§ TASK GOAL
According to the text about Mutare, how many bottles of altar wine did the mob drink?
══ EXERCISE TEXT
MAYHEM IN MUTARE: MUGABE IN MICROCOSM
The demise
of Robert Mugabe’s gangster rule, after 37 years, is no guarantee of any
improvement for that country, once considered the jewel in Africa’s crown.
An incident
in Mutare (formerly Umtali in Rhodesian days), a delightful eastern highlands
city of Zimbabwe, during a stay in 1986, epitomised the excesses of the
regime’s long misrule and the area’s dramatic history.
During the
last days of Ian Smith’s government in the Bush War of 1972-80 the beautiful
tree-lined streets of Umtali came under mortar and rocket fire , from the
adjoining heights, of neighbouring, and
Marxist, Mozambique.
With
majority rule in 1980 came a temporary peace for the 70,000 people of this
city.
However peace
in Mugabe’s state was always illusory for both black and white citizens and
seeing the impact on a community of the gangsterism of his ruling party,
ZANU-PF, was educational, to say the least.
On February
16th of that year, a 500 strong mob descended on St John’s Anglican
Cathedral, and other church premises, assaulted parishioners and priests while
the police looked on.
The
spiritual heirs of the mob that once supported Barabbas, 2000 years ago, were
there at the behest of the local strong man, Edgar Tekere (1937-2011), the
local chairman of the party in Manicaland.
This
historical cameo gives ample proof of the breakdown in the rule of law of a
beautiful country.
Tekere was a
cabinet minister in the early days of the Mugabe Government and no stranger to
controversy. Charged with the murder of a white farmer, Gerald Adams, he was
controversially acquitted and although sacked from the cabinet continued on as
political power broker.
On the day
he organised his rent-a-mob he arrived at the Cathedral and entered. Invited to
attend the service and restrain the chanting mob he declined on both counts. In
fact he went outside and invited the mob to take over. They did.
Pews were
over turned, two priests assaulted-one being dragged down the full length of
the church on his face, children thrown around and an old lady severely
buffeted and carried out in shock.
The mob then
danced on the altar and drank 16 bottles of altar wine. The Dean, John Knight
and 20 parishioners stayed behind to see what the mob wanted. No clear picture
emerged except false stories told to the squatters at St Augustine’s Mission
that the Bishop wanted the land they were on for his own for his own
(non-existent) cattle.
The police
declined to intervene because it was “Tekere business” and “orders from above.”
The Asst
Commissioner advised Dean Knight to move leave his home as Tekere had ordered
an invasion of it.
Later the
same afternoon two church members were captured outside the church’s office and
assaulted by Tekere while held by his henchman. Police watched as those two
victims were hurled into a car and taken away.
The bishop’s
house was over run and stayed that way. When, after four days passed, a female
SPCA inspector went to feed the dogs and chickens, she was forcibly evicted
before being able to tend to the animals.
════
══ INFORMATION SHOWN
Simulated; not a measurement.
{"formula": "BaCaMgP2", "space_group": "Cmc2_1", "property": "phonon spectrum", "method": {"name": "harmonic phonons by finite displacements in r²SCAN+rVV10", "program": "Our DFT code for the forces and phonopy 4.13 for the interpolation, with our own scripts for the force constants and sums", "known_error": "In our tests of r²SCAN on insulators without moments, the highest optical frequency at Γ, without any longitudinal shift, was typically 1.3% from the measured one (91 crystals) and the entropy at 298 K 1.2% (62), with nine in ten within about 6 and 4%, but one soft polar mode was 30% too low."}, "notes": ["The force constants are from frozen waves at 6 distinct wavevectors, on a superlattice that is at least 8 Å across.", "The LO–TO splitting is from Born charges and ε∞ found by perturbation theory in our DFT code with r²SCAN.", "The optical frequencies at Γ are without the shift of the longitudinal modes.", "On a superlattice under 10 Å across the displacements may be off by 5% or more, since it has few of the long waves on which they rest.", "The sums over the modes are given whether or not the crystal survives to each temperature, and leave out anharmonicity and thermal expansion.", "An instability between the calculated wavevectors could be missed, as could a weak one to a uniform strain.", "The Debye temperature is that of a Debye spectrum with the same mean frequency, and can lie far from the usual one, which rests on the sound waves.", "The dispersion's lines are in the reciprocal axes of the conventional cell, and run from Γ up to the wave that doubles the primitive cell. A point with * is interpolated, which is least sure for the lowest branches, and can make a real mode imaginary. At ζ = 0 the longitudinal modes have their shift for that direction. On a superlattice under 10 Å across, a low mode with * can be off by half or more, as one was in our test of HfVGe.", "Wavevectors q are in the reciprocal axes of the conventional cell. After ≡ comes the shortest equivalent one."], "caution": "The crystal's structure or ground state is in some doubt; see the notes after the results.", "structure": {"cell": {"a": 4.34, "b": 17.305, "c": 6.976}, "sites": [["Ba", "4a", 0, 0.1988, 0], ["Ca", "4a", 0, 0.0271, 0.2953], ["Mg", "4a", 0, 0.4078, 0.131], ["P", "4a", 0, 0.1617, 0.5381], ["P", "4a", 0, 0.4469, 0.5028]], "relaxed_in": "r²SCAN+rVV10", "starting_structure": "a calculated one from the Open Quantum Materials Database"}, "values": {"has_imaginary_modes": false, "highest_frequency_cm-1": 377, "optical_frequencies_at_gamma_cm-1": [68, 74, 85, 87, 93, 136, 140, 141, 163, 169, 171, 191, 192, 201, 203, 208, 228, 233, 239, 246, 261, 268, 280, 308, 318, 337, 337], "highest_longitudinal_frequency_at_gamma_cm-1": 377, "frequencies_at_zone_boundary_cm-1": {"q = (1, 0, 1/2) ≡ (0, 1, 1/2)": [48, 48, 62, 62, 89, 89, 117, 117, 132, 132, 164, 164, 175, 175, 182, 182, 196, 196, 220, 220, 227, 227, 248, 248, 301, 301, 326, 326, 337, 337], "q = (1, 0, 0) ≡ (0, 1, 0)": [50, 52, 54, 69, 72, 83, 88, 95, 119, 143, 147, 163, 170, 184, 190, 193, 203, 205, 209, 228, 238, 242, 254, 259, 267, 276, 326, 336, 337, 348], "q = (0, 0, 1/2)": [52, 52, 57, 57, 71, 71, 116, 116, 131, 131, 159, 159, 173, 173, 184, 184, 197, 197, 219, 219, 227, 227, 264, 264, 303, 303, 314, 314, 337, 337], "q = (1/2, 1/2, 1/2)": [54, 54, 86, 86, 95, 95, 128, 128, 134, 134, 170, 170, 182, 182, 199, 199, 210, 210, 229, 229, 256, 256, 263, 263, 270, 270, 315, 315, 326, 326], "q = (1/2, 1/2, 0)": [64, 67, 80, 82, 95, 95, 120, 127, 132, 153, 167, 170, 175, 182, 186, 212, 215, 215, 217, 234, 234, 247, 257, 258, 268, 278, 308, 320, 329, 337]}, "dispersion_cm-1": {"(ζ, 0, 0)": {"ζ = 0": [0, 0, 0, 68, 74, 87, 90, 93, 136, 140, 141, 163, 169, 171, 191, 194, 201, 203, 208, 233, 239, 246, 261, 268, 271, 280, 308, 318, 337, 377], "ζ = 1/2*": [64, 67, 81, 82, 94, 96, 120, 127, 132, 153, 167, 170, 175, 182, 187, 212, 214, 216, 217, 231, 237, 246, 257, 258, 268, 278, 309, 318, 330, 337], "ζ = 1": [50, 52, 54, 69, 72, 83, 88, 95, 119, 143, 147, 163, 170, 184, 190, 193, 203, 205, 209, 228, 238, 242, 254, 259, 267, 276, 326, 336, 337, 348]}, "(0, ζ, 0)": {"ζ = 0": [0, 0, 0, 68, 74, 85, 87, 93, 136, 141, 163, 164, 169, 171, 192, 195, 201, 203, 208, 228, 239, 241, 255, 261, 271, 281, 318, 337, 337, 349], "ζ = 1/2*": [27, 34, 50, 69, 69, 80, 87, 94, 135, 140, 153, 163, 169, 178, 191, 195, 202, 203, 209, 228, 239, 242, 254, 264, 267, 277, 322, 336, 337, 348], "ζ = 1": [50, 52, 54, 69, 72, 83, 88, 95, 119, 143, 147, 163, 170, 184, 190, 193, 203, 205, 209, 228, 238, 242, 254, 259, 267, 276, 326, 336, 337, 348]}, "(0, 0, ζ)": {"ζ = 0": [0, 0, 0, 68, 80, 85, 87, 95, 137, 140, 141, 163, 169, 180, 191, 192, 203, 205, 209, 228, 233, 246, 258, 268, 280, 303, 308, 325, 337, 337], "ζ = 1/4*": [33, 36, 42, 66, 77, 82, 93, 104, 135, 143, 145, 156, 175, 176, 189, 190, 199, 209, 218, 219, 225, 233, 262, 265, 296, 302, 307, 323, 337, 337], "ζ = 1/2": [52, 52, 57, 57, 71, 71, 116, 116, 131, 131, 159, 159, 173, 173, 184, 184, 197, 197, 219, 219, 227, 227, 264, 264, 303, 303, 314, 314, 337, 337]}}, "density_of_states": {"bin_width_cm-1": 20, "percent_of_modes": [0, 1, 5, 6, 9, 2, 7, 5, 8, 8, 9, 9, 7, 7, 2, 6, 4, 4, 0]}, "mean_frequency_cm-1": 191, "mean_frequency_by_element_cm-1": {"Ba": 82, "Ca": 181, "Mg": 249, "P": 221}, "debye_temperature_of_the_mean_frequency_K": 366, "widest_gap_cm-1": 0, "zero_point_energy_meV_per_atom": 35.5, "vibrational_free_energy_meV_per_atom": {"50 K": 35, "100 K": 32, "200 K": 15, "298 K": -13, "600 K": -139, "1000 K": -366}, "vibrational_entropy_J_per_K_mol_atoms": {"50 K": 3.1, "100 K": 10.0, "200 K": 22.3, "298 K": 31.2, "600 K": 47.9, "1000 K": 60.4}, "isochoric_heat_capacity_J_per_K_mol_atoms": {"50 K": 6.1, "100 K": 14.1, "200 K": 21.0, "298 K": 23.0, "600 K": 24.4, "1000 K": 24.8}, "isochoric_specific_heat_at_298_K_J_per_g_K": 0.436, "mean_on_site_force_constant_N_per_m": {"Ba": 63, "Ca": 85, "Mg": 97, "P": 97}, "rms_displacement_along_one_axis_at_298_K_Å": {"Ba": 0.107, "Ca": 0.098, "Mg": 0.097, "P": 0.093}, "rms_displacement_along_one_axis_at_0_K_Å": {"Ba": 0.041, "Ca": 0.052, "Mg": 0.057, "P": 0.053}, "rms_displacement_by_axis_at_298_K_Å": {"Ba": {"a": 0.099, "b": 0.095, "c": 0.124}, "Ca": {"a": 0.096, "b": 0.108, "c": 0.088}, "Mg": {"a": 0.088, "b": 0.093, "c": 0.109}, "P": {"a": 0.084, "b": 0.091, "c": 0.103}}}, "ground_state": {"method": "r²SCAN+rVV10", "program": "our DFT code", "energy_above_hull_meV_per_atom": 0, "magnetic_order": "none"}, "repeats": [{"of": "harmonic phonons", "report": ["VASP repeated the harmonic phonons with r²SCAN+rVV10, on our DFT code's structure, at all its wavevectors. The Born charges and ε∞ are our DFT code's.", "Stability of the harmonic phonons in r²SCAN+rVV10: no mode is imaginary at the wavevectors that were calculated, and the interpolation finds none between them, though it can miss a weak instability to a uniform strain.", "At Γ the optical modes are at 68, 74, 85, 87, 93, 136, 140, 141, 162, 169, 171, 191, 192, 201, 203, 208, 227, 233, 239, 245, 261, 268, 279, 307, 318, 336 and 336 cm⁻¹. That is without the field of a longitudinal wave, with which the highest is 377 cm⁻¹. No mode elsewhere is higher.", "On the zone's boundary, where a wave doubles the cell, the lowest mode at each point is 48 cm⁻¹ at q = (1, 0, 1/2) ≡ (0, 1, 1/2), 50 cm⁻¹ at q = (1, 0, 0) ≡ (0, 1, 0), 52 cm⁻¹ at q = (0, 0, 1/2), 54 cm⁻¹ at q = (1/2, 1/2, 1/2) and 64 cm⁻¹ at q = (1/2, 1/2, 0). The softest has 81% of its kinetic energy on Ba. Ba moves furthest. Here q is in the reciprocal axes of the conventional cell. After ≡ comes the shortest equivalent wavevector.", "The spectrum has no gap wider than 6 cm⁻¹.", "The mean frequency is 191 cm⁻¹. By element it is 82 for Ba, 180 for Ca, 248 for Mg and 221 for P. At 298 K the root-mean-square displacement along one axis, averaged over all directions, is 0.107 Å for Ba, 0.098 Å for Ca, 0.097 Å for Mg and 0.093 Å for P. On a superlattice under 10 Å across they may be off by 5% or more, since it has few of the long waves on which they rest.", "The zero-point energy is 35.5 meV per atom, and the vibrational free energy, with it, is −13 meV per atom at 298 K, −139 at 600 K and −366 at 1000 K. At 298 K the entropy is 31.2 and the heat capacity at constant volume 23.0 J/(K·mol of atoms), which is 92% of 3R. These leave out anharmonicity and thermal expansion.", "For this check both codes moved the atoms by about 0.025 Å, and not the first run's 0.003, so our test by energy that the electrons kept their state is looser. VASP's energy at rest isn't tested, since the codes' energies can't be compared.", "VASP repeated the forces on our DFT code's structure."], "run_times": {"this_calculation": ["Our DFT code, r²SCAN+rVV10 single point, 80 runs: from 10 s (10 atoms, 128 k-points) to 23 s (20 atoms, 64 k-points) on 16 vCPUs (AMD EPYC), summing to 22 min.", "phonopy, phonon spectrum and thermal properties from given force constants (10 atoms): 3 s on 4 vCPUs (AMD EPYC)."]}}], "notes_on_the_results": {"notes": ["The zone's boundary is listed only where a wave doubles the cell. The softest mode there has 81% of its kinetic energy on Ba. Ba moves furthest.", "The spectrum has no gap wider than 6 cm⁻¹.", "The remaining notes are on the crystal's structure and ground state.", "At its size, the gap in r²SCAN+rVV10 is typically 20 to 40% too narrow, by our tests, and can be under half the real one."]}, "run_times": {"this_property": ["Our DFT code, r²SCAN+rVV10 single point, 81 runs: from 9 s (10 atoms, 128 k-points) to 24 s (20 atoms, 64 k-points) on 16 vCPUs (AMD EPYC), summing to 22 min.", "Our DFT code, r²SCAN DFPT permittivity and Born charges with their ground state (10 atoms, 120 k-points, further k-points of its own for the field's response): 31 s on 16 vCPUs (AMD EPYC).", "phonopy, phonon spectrum and thermal properties from given force constants (10 atoms): 4 s on 4 vCPUs (AMD EPYC).", "phonopy, phonon density of states from given force constants (10 atoms): 3 s on 4 vCPUs (AMD EPYC).", "phonopy, phonon dispersion from given force constants (10 atoms): 2 s on 4 vCPUs (AMD EPYC).", "Together these used 6.0 vCPU-hours."]}}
════
§ EXPECTED OUTPUT
16 bottles.